#### [What the task requires]
Using the article on OAuth 2.0 and OIDC, explain in one to three sentences why OAuth on its own is not enough for login.
[[ Source text, beginning ]]
OAuth 2.0 vs OIDC, for devs who just want to sign users in

OAuth authorizes. OIDC authenticates. Most people mean OIDC.

· LoginWith team

If you’ve ever Googled “how do I add login with Google,” you’ve bounced between two specs and come away confused. Here’s the shortest possible explanation.

OAuth 2.0 is about authorization

OAuth 2.0 answers the question: can this app act on the user’s behalf? The user grants a client application permission to call a resource server (say, the Google Calendar API) using an access token. OAuth doesn’t care who the user is — it just cares what the app is allowed to do.

That means, technically, OAuth on its own isn’t enough for login. You get an access token, you can call the user’s calendar, but the spec doesn’t give you a standard way to say “and by the way, here’s the user’s identity.”

OIDC is about authentication

OpenID Connect (OIDC) is an identity layer on top of OAuth 2.0. It adds:

  • An ID token — a JWT with standardized claims about who the user is (sub, email, name, picture)
  • A standardized /userinfo endpoint for fetching profile data
  • Well-defined discovery via /.well-known/openid-configuration

When you “log in with Google,” what you’re actually doing is OIDC. You request the openid scope (and usually profile email), get back an ID token, decode it, verify its signature against Google’s JWKS, and now you know who signed in.
[[ Source text, end ]]
[[ Data records, beginning ]]
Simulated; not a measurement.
{"formula": "Sc5Pt4Au", "space_group": "P4/mmm", "property": "electric field gradients and quadrupole couplings", "method": {"name": "r²SCAN", "program": "our DFT code", "known_error": "In our tests on 74 crystals, 83 quadrupole couplings of various elements lay typically 10% from the measured ones, and within 25% four times in five, though small ones can be far off."}, "notes": ["The gradients are for atoms at rest. Vzz is the tensor's principal value of largest size. A coupling is the size of eQVzz/h, for the isotope's tabulated quadrupole moment Q (Stone, IAEA, INDC(NDS)-0833, 2021). A site's number counts its element's sites in the structure's order. The gradients are calculated with harder PAW data than usual, which can change the gradients at elements other than Au by about a tenth.", "Spin–orbit coupling is left out, which can move the gradients at and beside Pt and Au. In our tests it moved some heavy elements' by next to nothing, and Bi's in Bi₂Se₃ by over half."], "caution": "Some of these results are doubtful; see the notes after them.", "values": {"sites": {"Sc1": {"Vzz_1e21_V_per_m2": 0.5, "asymmetry": 0.0, "isotope": "45Sc", "quadrupole_coupling_size_MHz": 2.66, "highest_NQR_line_MHz": 0.569}, "Sc2": {"Vzz_1e21_V_per_m2": 0.37, "asymmetry": 0.0, "isotope": "45Sc", "quadrupole_coupling_size_MHz": 1.99, "highest_NQR_line_MHz": 0.427}, "Sc3": {"Vzz_1e21_V_per_m2": -0.14, "asymmetry": 0.0, "isotope": "45Sc", "quadrupole_coupling_size_MHz": 0.77, "highest_NQR_line_MHz": 0.165}}}, "structure": {"cell": {"a": 3.309, "c": 16.473}, "sites": [["Sc", "1a", 0, 0, 0], ["Sc", "2g", 0, 0, 0.196], ["Sc", "2g", 0, 0, 0.3928], ["Pt", "2h", 0.5, 0.5, 0.0979], ["Pt", "2h", 0.5, 0.5, 0.2948], ["Au", "1d", 0.5, 0.5, 0.5]], "relaxed_in": "r²SCAN", "starting_structure": "a calculated one from the Alexandria database"}, "ground_state": {"method": "r²SCAN", "program": "our DFT code", "energy_above_hull_meV_per_atom": 12, "magnetic_order": "none"}, "notes_on_the_results": {"notes": ["In 10²¹ V/m², Vzz comes out as −0.48 (asymmetry 0.00) at Pt2. That isn't given as a value, since it changes much with the k-points.", "By Löwdin's projections, Au's d orbitals hold 9.61 electrons, and dxy + dx²−y² − (dxz + dyz)/2 − dz² is 0.00, with z along the axis of Vzz. These counts move charge from anions to cations, so they compare only between sites with like neighbours, and to about 0.03 electron. A positive imbalance makes Vzz more positive, but uneven p orbitals, which aren't counted, often outweigh it.", "The gradient at Pt1 is what is left of large parts that cancel. In our repeats of gradients over 0.3 × 10²¹ V/m² that passed our other checks, our DFT code's and VASP's sizes differed by over a quarter at 3 of 36 sites of Pd and 12 of 55 of Pt.", "At Sc1, Sc2, Sc3 and Pt1, a coarser mesh of k-points may change the gradient by up to a quarter, or by 0.04 × 10²¹ V/m² where it is small."]}, "run_times": {"this_property": ["Our DFT code, r²SCAN single point with electric field gradients (10 atoms, 2,352 k-points, 800 eV cutoff): 44 s on 16 vCPUs (AMD EPYC).", "Our DFT code, r²SCAN single point with electric field gradients (10 atoms, 1,024 k-points, 800 eV cutoff): 67 s on 4 vCPUs (AMD EPYC).", "Our DFT code, r²SCAN single point (10 atoms, 484 k-points): 24 s on 4 vCPUs (AMD EPYC).", "Together these used 18 vCPU-minutes."]}}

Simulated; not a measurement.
{"formula": "La3CoBi", "space_group": "I4/mcm", "property": "plasma frequency and Fermi velocity", "method": {"name": "r²SCAN+rVV10", "program": "The DFT code and BoltzTraP2 26.3.1", "known_error": "In our tests on 28 metals, its plasma frequencies missed the measured ones by 13% in the median and were mostly too high, most of all in the magnets Fe and FeSn, at 1.7 and 2.6 times the measured."}, "notes": ["BoltzTraP2 interpolated the bands from 452 irreducible k-points. The sums over the Fermi surface are at 300 K, without spin–orbit coupling. The plasma frequency is Drude's, unscreened. All electrons are taken to have one mean free path λ, which isn't calculated. Correlations that make electrons heavier are left out.", "The remaining notes are on the crystal's structure and ground state.", "r²SCAN puts the magnetic metals Cr, Fe and Co too low in energy beside many of their compounds, so one that has been made can seem unstable, most of all where that element is among its competing phases."], "caution": "The crystal's structure or ground state is in some doubt; see the notes after the results.", "structure": {"cell": {"a": 7.534, "c": 10.483}, "sites": [["La", "4b", 0, 0.5, 0.25], ["La", "8h", 0.2315, 0.7315, 0], ["Co", "4d", 0, 0.5, 0], ["Bi", "4a", 0, 0, 0.25]], "relaxed_in": "r²SCAN+rVV10", "starting_structure": "a calculated one from the Open Quantum Materials Database"}, "values": {"plasma_frequency_eV": 2.52, "rms_fermi_velocity_1e5_m_per_s": 3.67, "resistivity_times_mean_free_path_1e-16_ohm_m2": 31.5, "lowest_plasma_frequency_eV": 2.45, "highest_plasma_frequency_eV": 2.64, "resistivity_times_mean_free_path_along_best_axis_1e-16_ohm_m2": 27.9, "resistivity_times_mean_free_path_along_worst_axis_1e-16_ohm_m2": 33.6}, "ground_state": {"method": "r²SCAN+rVV10", "program": "dft", "energy_above_hull_meV_per_atom": 53, "magnetic_order": "none"}, "notes_on_the_results": {"notes": ["The plasma frequency is 2.45 eV in the ab plane and 2.64 along c, with a root mean square of 2.52. On their own k-mesh, these sums have 0.54 states per eV and atom at the Fermi level.", "The resistivity times λ is 33.6 × 10⁻¹⁶ Ω m² in the ab plane and 27.9 along c, with a harmonic mean of 31.5.", "The remaining notes are on the crystal's structure and ground state.", "Another structure of this formula, one built by analogy with a form of La₃CoSb, in space group Pnma, lies 52 meV per atom below the crystal."]}, "run_times": {"this_property": ["r²SCAN+rVV10 single point with band energies, 7 runs (10 atoms, 144 k-points): from 9 s (bands at 75 k-points) to 76 s (bands at 320 k-points) on 16 vCPUs, summing to 3.3 min.", "BoltzTraP2, band interpolation and Boltzmann transport, 4 runs (10 atoms, 6 bands): from 3 s (40 irreducible k-points) to 4 s (452 irreducible k-points) on 4 vCPUs (Intel Xeon), summing to 14 s.", "Together these used 54 vCPU-minutes."]}}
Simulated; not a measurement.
{"formula": "Zr4Ta2C5", "space_group": "C2/m", "property": "vacancy", "of": {"defect": "C vacancy", "site": ["C", "4h", 0, 0.1579, 0.5], "charge": 0}, "method": {"name": "r²SCAN supercell, relaxed in a fixed cell", "program": "dft", "known_error": "In 25 pure metals the vacancy's energy was 0.3 eV from the measured one on average and up to 1.1 eV off; no alloy or metallic compound was checked, and of magnetic compounds only two oxides, whose O vacancies were 0.3 and 0.9 eV too high."}, "notes": ["It is in a supercell of 55 atoms that repeats every 9.4 Å.", "In the compound the chemical potential of C is at most its element's, and wherever it is lower, the vacancy costs less by as much.", "An element's sites are numbered in the order in which the structure lists them.", "The values leave out spin–orbit coupling."], "values": {"formation_energy_with_its_atom_put_in_its_element_eV": 1.97, "the_same_with_no_atom_moved_eV": 2.39, "element_as": "graphite (space group P6_3/mmc)", "change_of_net_moment_muB": 0.0}, "structure": {"cell": {"a": 5.711, "b": 9.749, "c": 5.692, "beta": 110.96}, "sites": [["Zr", "8j", 0.246, 0.1752, 0.2504], ["Ta", "4i", 0.2295, 0, 0.7725], ["C", "2a", 0, 0, 0], ["C", "4g", 0, 0.3395, 0], ["C", "4h", 0, 0.1579, 0.5]], "relaxed_in": "r²SCAN", "starting_structure": "a calculated one, made by putting other elements into a structure from the Materials Project or the Crystallography Open Database and relaxing it with the learned potential PET-OMat"}, "ground_state": {"method": "r²SCAN", "program": "dft", "energy_above_hull_meV_per_atom": 0, "magnetic_order": "none"}, "notes_on_the_results": {"notes": ["Of the sites that DFT relaxed, the cheapest is C3.", "Relaxing moves the nearest atoms: 2 Ta by 0.11 Å outwards; 4 Zr by 0.06 Å outwards.", "A learned potential (PET-OMat) gave DFT its first guesses, and found no other low minimum by pushing the atoms around this vacancy. Also relaxed: C2, 0.36 eV higher (its largest move is Zr's 0.13 Å); C1, 1.04 eV higher (its largest move is Ta's 0.22 Å). That comparison is only on the relaxation's coarser k-points."]}, "run_times": {"this_property": ["The learned potential PET-OMat, relaxations of a supercell with a vacancy (54 atoms, 3 defect positions): 22 s on 16 vCPUs (AMD EPYC).", "r²SCAN relaxation in a fixed cell, 4 runs (24 k-points): from 24 s (54 atoms, 5 steps) to 37 s (54 atoms, 6 steps) on 16 vCPUs (AMD EPYC), summing to 1.9 min.", "r²SCAN single point, 11 runs: from 12 s (54 atoms, 24 k-points) to 1.7 min (54 atoms, 192 k-points) on 16 vCPUs (AMD EPYC), summing to 7.3 min.", "r²SCAN single point (11 atoms, 120 k-points): 20 s on 4 vCPUs (AMD EPYC).", "Together these used 2.6 vCPU-hours.", "Its runs, timed or not, include those on the perfect crystal, but not any shared ones behind its element's energy."]}}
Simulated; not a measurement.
{"formula": "Pd5Ag2Te", "space_group": "I4mm", "property": "band gap", "method": {"name": "HSE06, without phonons or spin–orbit coupling, but for the values that name the coupling", "program": "dft", "known_error": "In our tests HSE06 closed several narrow gaps, of up to 0.3 eV, and an optical one of 0.75 eV. A zero can also be false where the real crystal has a lower symmetry."}, "notes": ["The calculation keeps the crystal's symmetry, so it could miss a gap that needs orbitals or charges to order, or atoms to pair."], "structure": {"cell": {"a": 6.748, "c": 5.821}, "sites": [["Pd", "2a", 0, 0, 0], ["Pd", "8c", 0.2268, 0.2268, 0.3035], ["Ag", "4b", 0, 0.5, 0.0508], ["Te", "2a", 0, 0, 0.5666]], "relaxed_in": "r²SCAN", "starting_structure": "a calculated one from the Alexandria database"}, "values": {"band_gap_eV": 0.0, "band_gap_with_spin_orbit_eV": 0.0}, "ground_state": {"method": "r²SCAN", "program": "dft", "energy_above_hull_meV_per_atom": 33, "band_gap_eV": 0.0, "band_gap_with_spin_orbit_eV": 0.0, "magnetic_order": "none"}, "notes_on_the_results": {"notes": ["When HSE06 is made self-consistent with spin–orbit coupling, there is still no gap."]}, "run_times": {"this_property": ["HSE06 single point with band energies (8 atoms, 5×5×5 k-mesh, bands at 10 k-points): 46 s on 16 vCPUs (AMD EPYC).", "HSE06 single point (8 atoms, 5×5×5 k-mesh): 24 s on 16 vCPUs (AMD EPYC).", "r²SCAN+SOC single point with band energies (8 atoms, 192 k-points, with a search for the band edges over many further k-points): 18 s on 16 vCPUs (AMD EPYC).", "HSE06+SOC single point with band energies (8 atoms, 5×5×5 k-mesh, bands at 2 k-points): 3.3 min on 32 vCPUs (AMD EPYC).", "Together these used 2.1 vCPU-hours."]}}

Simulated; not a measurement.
{"formula": "K3SbS4", "space_group": "Cmc2_1", "property": "Pockels effect", "method": {"name": "r²SCAN perturbation theory for χ⁽²⁾, the Raman tensors and the Born charges, and r²SCAN+rVV10 finite displacements for the vibrations at Γ, in a clamped cell at 0 K and at low optical frequency", "program": "The DFT code, with our own scripts for combining those by Veithen, Gonze and Ghosez's formula", "known_error": "In our tests on ten bulk crystals with gaps over 1.5 eV in r²SCAN, a main entry was typically 16% from the measured one and 0.6 to 1.3 times it, but three or four times off against films of AlN and GaN, and other entries were rougher."}, "notes": ["r is in Voigt's notation, with x, y and z along a, b and c. Symmetry gives the entries that aren't listed, and all change sign in the inverted crystal.", "Each largest value is over all polarisations of the light and directions of the field. The field's sense, which isn't given, is the one that makes r positive, and its parts' signs follow that.", "A field E changes the refractive index n by −n³rE/2.", "The values leave out spin–orbit coupling.", "The remaining notes are on the crystal's structure and ground state.", "The gap in r²SCAN+rVV10 is typically 20 to 30% too narrow, by our tests."], "structure": {"cell": {"a": 10.585, "b": 11.229, "c": 7.64}, "sites": [["K", "4a", 0, 0.2026, 0], ["K", "8b", 0.2235, 0.4698, 0.0091], ["Sb", "4a", 0, 0.2552, 0.5009], ["S", "4a", 0, 0.07, 0.356], ["S", "4a", 0, 0.4106, 0.294], ["S", "8b", 0.1808, 0.2707, 0.6776]], "relaxed_in": "r²SCAN+rVV10", "starting_structure": "a measured one from the Crystallography Open Database"}, "values": {"largest_r_pm_per_V": 4.19, "largest_n3r_pm_per_V": 30.2, "largest_n3r_over_the_permittivity_along_the_field_pm_per_V": 4.26, "of_the_largest_r": {"light_polarised": "at θ = 58° from z and φ = 0° from x", "field": "at θ = 44° from z and φ = 0° from x", "electrons_part_pm_per_V": 3.98, "ions_part_pm_per_V": 0.21, "clamped_permittivity_along_the_field": 7.15, "vibrations_that_give_most": [{"frequency_cm-1": 198, "part_pm_per_V": 1.12, "kinetic_energy": "70% on S and 21% on K"}, {"frequency_cm-1": 199, "part_pm_per_V": 1.0, "kinetic_energy": "72% on S and 21% on K"}, {"frequency_cm-1": 365, "part_pm_per_V": -0.75, "kinetic_energy": "77% on S and 23% on Sb"}]}, "r_pm_per_V": {"r13": -3.87, "r51": -3.25, "r42": 2.36, "r23": 1.49, "r33": -0.77}, "electrons_parts_pm_per_V": {"r13": -3.38, "r51": -3.41, "r42": 2.6, "r23": 2.63, "r33": -0.51}, "ions_parts_pm_per_V": {"r13": -0.49, "r51": 0.16, "r42": -0.24, "r23": -1.14, "r33": -0.27}, "refractive_indices_for_light_polarised": {"along a": 1.934, "along b": 1.916, "along c": 1.927}}, "ground_state": {"method": "r²SCAN+rVV10", "program": "dft", "energy_above_hull_meV_per_atom": 0, "magnetic_order": "none"}, "notes_on_the_results": {"notes": ["The electrons' response keeps r²SCAN's own gap, which is about 2.7 eV on its k-mesh, though a mesh can miss the band edges. The cell is clamped, as above its acoustic resonances, so the part that a piezoelectric strain adds is left out.", "The product n³r is largest for about the same light and field as r.", "The ratio of n³r to the clamped permittivity along the field is largest for about the same light and field as n³r. That permittivity is 7.06."]}, "run_times": {"this_property": ["r²SCAN DFPT Raman tensors and χ⁽²⁾ with their ground state (16 atoms, 3×3×3 k-mesh, further k-points of its own for the field's response): 6.3 min on 16 vCPUs (AMD EPYC).", "r²SCAN+rVV10 finite-difference Γ-point phonons with their ground state (16 atoms, 32 k-points): 89 s on 16 vCPUs (AMD EPYC).", "r²SCAN DFPT permittivity and Born charges with their ground state (16 atoms, 32 k-points, further k-points of its own for the field's response): 96 s on 4 vCPUs (Intel Xeon Platinum 8488C).", "Together these used 2.2 vCPU-hours."]}}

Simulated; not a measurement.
{"formula": "Rh4AsP", "space_group": "R-3m", "property": "orbital make-up of the electronic states", "method": {"name": "r²SCAN, with Löwdin's projections of the states", "program": "our DFT code", "known_error": "In our tests on 61 crystals, our DFT code and VASP agreed within 0.05 eV on a centre and 1 point on a share nine times in ten, but another choice of orbitals often changes a share by 10 to 60% of itself, and typically moves a centre by 0.1 eV, or by 0.3 for an early metal's d and 0.7 for a metal's p."}, "notes": ["Our DFT code projects the states on free atoms' orbitals, made orthogonal by Löwdin's method, and our own script averages over energy, so counts and shares are approximate.", "A shell's centre is the mean energy of the middle 80% of its filled states, over all its element's atoms, and its marks are the means around their 10% and 90% points. Its count includes its share of the bonds, so a formally empty shell has one too.", "Energies are from the Fermi level, and states are counted down to −12 eV, or −17 for As 4s, As 4p and P 3p. A shell may have gaps between its marks, so its centre is a mean and needn't be a level. Weight in a distant band can pull a mark far out, and the centre too.", "Densities of states are of both spins, and are converged to about 5%, except beside narrow peaks and in dips. Those at the Fermi level are averaged over about 0.1 eV, so beside a steep edge they take in its tail.", "The rest of the states lies in shells that aren't named, such as most elements' outer s, or in no orbital, as between the atoms. Most metals' empty p shells aren't projected on, so their neighbours' counts and shares take in part of that weight."], "structure": {"cell": {"a": 3.96, "c": 19.401}, "sites": [["Rh", "6c", 0, 0, 0.1278], ["Rh", "6c", 0, 0, 0.3782], ["As", "3a", 0, 0, 0], ["P", "3b", 0, 0, 0.5]], "relaxed_in": "r²SCAN", "starting_structure": "a calculated one from the Materials Project"}, "values": {"filled_shells": {"Rh 4d": {"electrons_per_atom": 8.2, "centre_eV": -2.81, "lower_mark_eV": -5.6, "upper_mark_eV": -0.9}, "As 4s": {"electrons_per_atom": 1.5, "centre_eV": -12.79, "lower_mark_eV": -13.3, "upper_mark_eV": -7.3}, "As 4p": {"electrons_per_atom": 3.3, "centre_eV": -5.49, "lower_mark_eV": -6.8, "upper_mark_eV": -2.5}, "P 3p": {"electrons_per_atom": 3.3, "centre_eV": -5.65, "lower_mark_eV": -6.9, "upper_mark_eV": -2.4}}, "states_at_the_fermi_level_per_eV_per_atom": 0.32, "mean_states_per_eV_per_atom_in_ranges_from_the_fermi_level": {"−1.5 to 0 eV": 0.93, "−0.3 to 0 eV": 0.38, "0 to 0.3 eV": 0.3, "0 to 1.5 eV": 0.35}, "shares_at_the_fermi_level_percent": {"Rh 4d": 75, "P 3p": 7, "As 4p": 7, "As 4s": 2, "the rest": 10}, "states_at_the_fermi_level_per_eV_per_atom_of_its_element": {"Rh 4d": 0.36, "As 4s": 0.039, "As 4p": 0.13, "P 3p": 0.13}}, "ground_state": {"method": "r²SCAN", "program": "our DFT code", "energy_above_hull_meV_per_atom": 7, "magnetic_order": "none"}, "notes_on_the_results": {"notes": ["Within 1.5 eV of the Fermi level the density of states, per eV and atom and averaged over about 0.1 eV, is highest (1.53) at −1.00 eV. It stays above half of that from −2.73 to −0.58 eV, which reaches beyond those 1.5 eV. Within 1.5 eV of the Fermi level it is lowest (0.18) at +0.80 eV."]}, "run_times": {"this_property": ["Our DFT code, r²SCAN single point with density of states (6 atoms, 11×11×11 k-mesh, 19×19×19 k-mesh for the density of states): 18 s on 16 vCPUs (AMD EPYC)."]}}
[[ Data records, end ]]
#### [Result below]
OAuth 2.0 is concerned with what an app is allowed to do, not with who the user is. It supplies an access token that lets the app call, for instance, the user's calendar, but the spec provides no standard way to convey the user's identity.